> _TASK DIRECTIONS_
Using the article on market segmentation for geo-testing, answer the following.
1. What is the maximum number of geo experiments that Expedia Group performs per year globally?
2. What is observed during the cooldown period?
3. Which two risks are named for geographical regions that are too small?

> _GIVEN TEXT_
--

EXPEDIA GROUP TECHNOLOGY — DATA

Market Segmentation for Geo-Testing at Scale

Increasing experiment volumes and efficiency with a little preparation

Jasmine Holdsworth

Published in

Expedia Group Technology

10 min readFeb 28, 2023

The revival of geo-testing

Geo-testing, the process of using geographical locations to help businesses understand the impact of their marketing activity, is enjoying a revival. Accurately measuring the effect of digital campaigns has been affected by privacy changes initiated by Apple™️, a decline in third-party cookie data, increased usage of incognito browsing, information loss due to cross-device usage and multiple touches along the customer journey. Meta™️ considers geo-experiments “one of the best ways to quantify ad effectiveness through lift” and recently released its open-source solution GeoLift.

Geo-testing at Expedia Group

At Expedia Group™️, we perform up to 40 geo experiments per year globally. These experiments span three brands and multiple marketing channels and are essential to quantify the success of our marketing campaigns.

We have our own in-house geo-testing tool, EGGX (EG Geo Experimentation). It was created and has continuously improved since 2017. It creates a synthetic control from a group of geographical areas that best reflect the activity in the test regions. This synthetic control is then used to measure the lift that could be attributed to our marketing efforts.

Here is a simple overview of how we perform geo tests:

A line graph showing two lines that are close together during the pre-test and pre-test holdout period, diverge during the test period, and re-converge again in the post-test period. — *The stages of a geo-test within Expedia Group (illustrative).*

Pretest period Establish a geo-match
Pretest holdout period Confirm synthetic control behaviour continues to represent the behaviour in the test regions
Test period Treatment occurs in test regions
Cooldown period Observe re-convergence between test and synthetic control

Common geo-testing issues

Several pitfalls can occur while trying to set up a geo-test:

Representativeness If you apply the learnings from your test nationally, you need to make sure that your test and control regions represent the entire market in elements such as customer type, device usage and other customer behaviours.
Geographical spread Your experiment needs to be robust enough to withstand unforeseen, region-specific events such as natural disasters or geo-tagging issues. If you are running a test in the United States and an event occurs that means that the East Coast behaves anomalously, having the rest of your test or control regions spread across other unaffected areas of the country could save your experiment. Geographic spread is also essential for national representativeness.
Determining the right geo-grain Deciding the right-sized geographical regions (geo-grain) to experiment on can be tricky. Too small (e.g., city, zip code) and you run the risk of contamination from commuters or inaccurate geo-tagging. Too large (e.g., country-wide) and you run the risk of not being able to find representative controls.
Time-efficiency Geo-testing is time-consuming due to the process of designing, launching, and waiting for re-convergence before even beginning to analyse results. Additionally, geographic regions used in one experiment mustn’t be used in another until any campaign effect has “cooled down”. These considerations place a limit on the number of experiments that can be performed in a year.

With such a high volume of experimentation across so many intersections, we must solve the above issues in a standardised manner such that multiple Data Scientists can launch multiple robust experiments that yield accurate and reliable results.

--

> _DATASET EXTRACT_
Predictions of a model fitted to DFT for real and hypothetical materials (not first-principles results):

crystal & space group & case & theory & result \\
\hline
monolayer TiS3 on TaC(100) & - & - & ML-r²SCAN+rVV10 & unrelaxed work of adhesion 0.99 J/m^2 \\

--

> _WRITTEN ANSWER_
1. 40
2. Re-convergence between test and synthetic control
3. Contamination from commuters and inaccurate geo-tagging